▸ **ASSIGNMENT**: According to the credit rating release on Bank of Nova Scotia's affiliates, what rating does the BACKED Commercial Paper (domestic currency) of Scotiabanc Inc. hold?

(DOCUMENT EXTRACT begins)

Moody's Disclosures on Credit Rating of Bank of Nova Scotia's affiliates

01 Jun 2012

Toronto, June 01, 2012 -- The following release represents Moody's Investors Service's summary credit opinion on Bank of Nova Scotia's affiliates and includes certain regulatory disclosures regarding its ratings. This release does not constitute any change in Moody's ratings or rating rationale for Bank of Nova Scotia's affilates.

Moody's current ratings on Bank of Nova Scotia's affiliates are:

Montreal Trust Company of Canada

Long Term Bank Deposits (domestic and foreign currency) ratings of Aa1

Long Term Deposit Note/CD Program (foreign currency) ratings of (P)Aa1

Bank Financial Strength ratings of B

Short Term Bank Deposits (domestic and foreign currency) rating of P-1

Scotiabanc Inc.

BACKED Commercial Paper (domestic currency) ratings of P-1

Scotiabank Capital Trust

Preferred Stock Non-cumulative (domestic currency) ratings of A3 (hyb)

Scotiabank Europe Plc

BACKED Senior Unsecured MTN Program (foreign currency) ratings of (P)Aa1

Scotiabank Subordinated Notes Trust

BACKED Subordinate (foreign currency) ratings of Aa2

Scotiabank Tier 1 Trust

Preferred Stock Non-cumulative (domestic currency) ratings of A3 (hyb)

Ssif Nevada LP

BACKED Senior Unsecured (domestic currency) ratings of Aa1

RATING RATIONALE

Moody's assigns a bank financial strength rating (BFSR) of B to the Bank of Nova Scotia (Scotiabank). The rating is supported by its sizable market presence in Canadian banking which produced $1.8 billion in net income in 2010. Scotiabank is one of five banks that largely dominate the Canadian system. This strong position enables the bank to generate consistent earnings from direct retail and commercial operations, but also from local capital market activities. The stability of those earnings is supported by the bank's competitive origination and servicing platforms, but also by the comparative stability of the Canadian banking system.

A central challenge facing Scotiabank (and its other Canadian peers) is their exposure to the increasingly leveraged Canadian consumer. There is the potential for a decline in consumer asset quality which may be triggered by a housing correction, rising interest rates, rising unemployment, declining consumer confidence or some combination thereof. Scotiabank has three principal defenses to this risk. First is the generally low loan-to-value profile of the bank's mortgage exposures to Canadians. Second is Scotiabank's international diversification. Third is the the prevalence of mandatory insurance for mortgage loans exceeding 80% loan to value. This insurance is typically provided by Canada Mortgage and Housing Corporation, a Crown corporation or private mortgage insurers supported by government guarantees of 90% of the insured principal.

Scotiabank also has a sizable retail and commercial presence in the Caribbean and in some countries in Latin America, as well as a foothold in Asia. Although these operations produced $1.1 billion in net income in 2010, they also represent a potential credit challenge. Although Scotiabank has a large and growing presence in Latin America and the Caribbean, its franchises in most of the region are more modest than the bank's Canadian franchise in terms of market presence. Nonetheless, we note that Latin America has not been as impacted as some other regions of the globe by the recent credit crisis and economic slowdown.

(DOCUMENT EXTRACT ends)
(DATA PROVIDED begins)

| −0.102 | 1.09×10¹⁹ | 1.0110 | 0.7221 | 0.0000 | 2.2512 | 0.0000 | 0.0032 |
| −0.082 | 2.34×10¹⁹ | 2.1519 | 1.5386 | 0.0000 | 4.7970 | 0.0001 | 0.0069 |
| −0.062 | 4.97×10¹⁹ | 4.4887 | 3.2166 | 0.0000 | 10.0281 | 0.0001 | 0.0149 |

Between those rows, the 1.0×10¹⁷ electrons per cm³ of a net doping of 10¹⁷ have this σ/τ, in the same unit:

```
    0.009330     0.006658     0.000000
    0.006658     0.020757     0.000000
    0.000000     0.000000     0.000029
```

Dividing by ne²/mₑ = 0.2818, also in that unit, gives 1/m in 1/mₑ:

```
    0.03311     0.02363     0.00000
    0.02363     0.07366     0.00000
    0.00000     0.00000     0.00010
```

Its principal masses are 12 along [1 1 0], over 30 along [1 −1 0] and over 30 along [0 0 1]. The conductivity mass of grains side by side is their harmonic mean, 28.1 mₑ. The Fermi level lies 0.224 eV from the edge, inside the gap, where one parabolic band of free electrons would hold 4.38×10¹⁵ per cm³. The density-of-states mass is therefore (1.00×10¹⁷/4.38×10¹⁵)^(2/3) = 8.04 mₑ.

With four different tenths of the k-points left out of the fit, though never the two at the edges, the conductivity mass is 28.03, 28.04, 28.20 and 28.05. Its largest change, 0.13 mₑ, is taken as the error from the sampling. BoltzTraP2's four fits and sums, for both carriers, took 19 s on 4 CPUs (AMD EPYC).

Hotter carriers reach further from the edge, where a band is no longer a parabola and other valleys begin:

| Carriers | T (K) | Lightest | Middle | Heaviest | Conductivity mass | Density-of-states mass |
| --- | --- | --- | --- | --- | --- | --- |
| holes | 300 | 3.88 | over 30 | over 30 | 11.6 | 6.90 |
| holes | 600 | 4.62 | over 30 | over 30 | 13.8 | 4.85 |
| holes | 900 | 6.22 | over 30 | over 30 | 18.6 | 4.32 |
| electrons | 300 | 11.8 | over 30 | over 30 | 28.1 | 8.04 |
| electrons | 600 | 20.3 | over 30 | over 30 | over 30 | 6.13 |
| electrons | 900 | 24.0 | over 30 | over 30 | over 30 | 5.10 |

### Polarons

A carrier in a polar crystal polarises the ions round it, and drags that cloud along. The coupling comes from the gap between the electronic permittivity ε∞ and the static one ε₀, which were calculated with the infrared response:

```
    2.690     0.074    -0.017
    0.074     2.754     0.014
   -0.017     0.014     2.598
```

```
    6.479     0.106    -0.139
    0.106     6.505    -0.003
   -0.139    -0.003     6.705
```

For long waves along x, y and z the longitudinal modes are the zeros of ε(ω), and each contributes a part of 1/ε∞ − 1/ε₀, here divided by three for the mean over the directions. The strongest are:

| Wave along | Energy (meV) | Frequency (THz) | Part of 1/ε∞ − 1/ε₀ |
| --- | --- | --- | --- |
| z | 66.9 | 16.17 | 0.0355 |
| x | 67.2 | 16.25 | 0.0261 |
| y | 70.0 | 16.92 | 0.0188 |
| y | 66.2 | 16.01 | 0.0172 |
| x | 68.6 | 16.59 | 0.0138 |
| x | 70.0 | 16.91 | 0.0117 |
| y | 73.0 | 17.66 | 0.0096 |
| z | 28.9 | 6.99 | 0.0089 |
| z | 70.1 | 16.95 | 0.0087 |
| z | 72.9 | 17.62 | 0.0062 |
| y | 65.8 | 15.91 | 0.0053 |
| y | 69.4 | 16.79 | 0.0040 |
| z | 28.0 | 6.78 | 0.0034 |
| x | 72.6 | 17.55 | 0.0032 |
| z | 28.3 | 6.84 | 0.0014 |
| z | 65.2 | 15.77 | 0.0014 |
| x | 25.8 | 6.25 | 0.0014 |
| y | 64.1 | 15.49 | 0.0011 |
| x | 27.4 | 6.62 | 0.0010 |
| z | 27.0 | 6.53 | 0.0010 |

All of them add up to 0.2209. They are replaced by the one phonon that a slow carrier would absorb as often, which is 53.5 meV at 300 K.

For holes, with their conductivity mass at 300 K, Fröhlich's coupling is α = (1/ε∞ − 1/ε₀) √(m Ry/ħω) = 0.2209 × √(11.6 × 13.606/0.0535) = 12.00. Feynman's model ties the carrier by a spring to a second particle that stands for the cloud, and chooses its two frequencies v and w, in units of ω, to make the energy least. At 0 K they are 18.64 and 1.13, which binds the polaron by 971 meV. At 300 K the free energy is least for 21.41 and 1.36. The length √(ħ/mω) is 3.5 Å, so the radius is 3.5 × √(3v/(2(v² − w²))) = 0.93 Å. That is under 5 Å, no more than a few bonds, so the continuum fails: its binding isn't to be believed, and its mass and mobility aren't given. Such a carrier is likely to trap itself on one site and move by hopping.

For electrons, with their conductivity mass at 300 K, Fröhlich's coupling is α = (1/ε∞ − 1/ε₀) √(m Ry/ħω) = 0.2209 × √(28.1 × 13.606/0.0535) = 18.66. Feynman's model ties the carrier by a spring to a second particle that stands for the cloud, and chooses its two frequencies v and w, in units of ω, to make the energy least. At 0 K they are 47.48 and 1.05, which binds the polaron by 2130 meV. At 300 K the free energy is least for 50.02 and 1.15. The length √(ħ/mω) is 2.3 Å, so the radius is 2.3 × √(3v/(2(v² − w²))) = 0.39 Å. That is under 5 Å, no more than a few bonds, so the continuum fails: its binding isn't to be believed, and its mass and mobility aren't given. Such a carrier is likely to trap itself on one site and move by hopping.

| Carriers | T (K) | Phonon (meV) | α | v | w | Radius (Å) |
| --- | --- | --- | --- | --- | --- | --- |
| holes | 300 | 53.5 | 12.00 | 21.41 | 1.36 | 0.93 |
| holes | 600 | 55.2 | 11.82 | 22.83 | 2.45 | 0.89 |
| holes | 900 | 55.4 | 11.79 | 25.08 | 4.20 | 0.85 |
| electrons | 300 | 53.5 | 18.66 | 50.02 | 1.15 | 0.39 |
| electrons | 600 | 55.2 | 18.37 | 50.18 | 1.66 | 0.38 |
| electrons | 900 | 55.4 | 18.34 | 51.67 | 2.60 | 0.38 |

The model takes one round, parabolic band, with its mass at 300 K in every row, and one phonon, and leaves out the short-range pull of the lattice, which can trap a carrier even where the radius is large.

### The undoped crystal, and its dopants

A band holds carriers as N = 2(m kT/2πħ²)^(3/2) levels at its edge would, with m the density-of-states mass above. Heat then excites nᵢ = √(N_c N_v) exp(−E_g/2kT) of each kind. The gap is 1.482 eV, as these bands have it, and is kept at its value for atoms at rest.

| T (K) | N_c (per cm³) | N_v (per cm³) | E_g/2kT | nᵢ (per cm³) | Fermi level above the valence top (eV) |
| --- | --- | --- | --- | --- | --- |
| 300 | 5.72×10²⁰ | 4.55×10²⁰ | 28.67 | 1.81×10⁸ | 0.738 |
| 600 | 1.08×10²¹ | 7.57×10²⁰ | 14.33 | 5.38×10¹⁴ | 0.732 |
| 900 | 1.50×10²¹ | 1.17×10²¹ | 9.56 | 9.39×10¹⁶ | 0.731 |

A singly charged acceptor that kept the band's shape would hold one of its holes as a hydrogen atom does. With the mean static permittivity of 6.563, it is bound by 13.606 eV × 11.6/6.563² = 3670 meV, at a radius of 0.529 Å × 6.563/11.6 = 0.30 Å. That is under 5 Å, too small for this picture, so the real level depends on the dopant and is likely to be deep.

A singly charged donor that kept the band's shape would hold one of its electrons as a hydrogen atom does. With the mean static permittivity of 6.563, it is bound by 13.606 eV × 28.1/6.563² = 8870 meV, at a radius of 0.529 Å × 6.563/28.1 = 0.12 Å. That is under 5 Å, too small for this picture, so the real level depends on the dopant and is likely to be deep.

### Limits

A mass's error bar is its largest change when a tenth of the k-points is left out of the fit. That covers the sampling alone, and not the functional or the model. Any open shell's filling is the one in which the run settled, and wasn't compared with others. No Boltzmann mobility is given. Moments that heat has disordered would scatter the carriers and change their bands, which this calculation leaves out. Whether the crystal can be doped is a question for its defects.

(DATA PROVIDED ends)

▸ **ANSWER TO THIS TASK**: P-1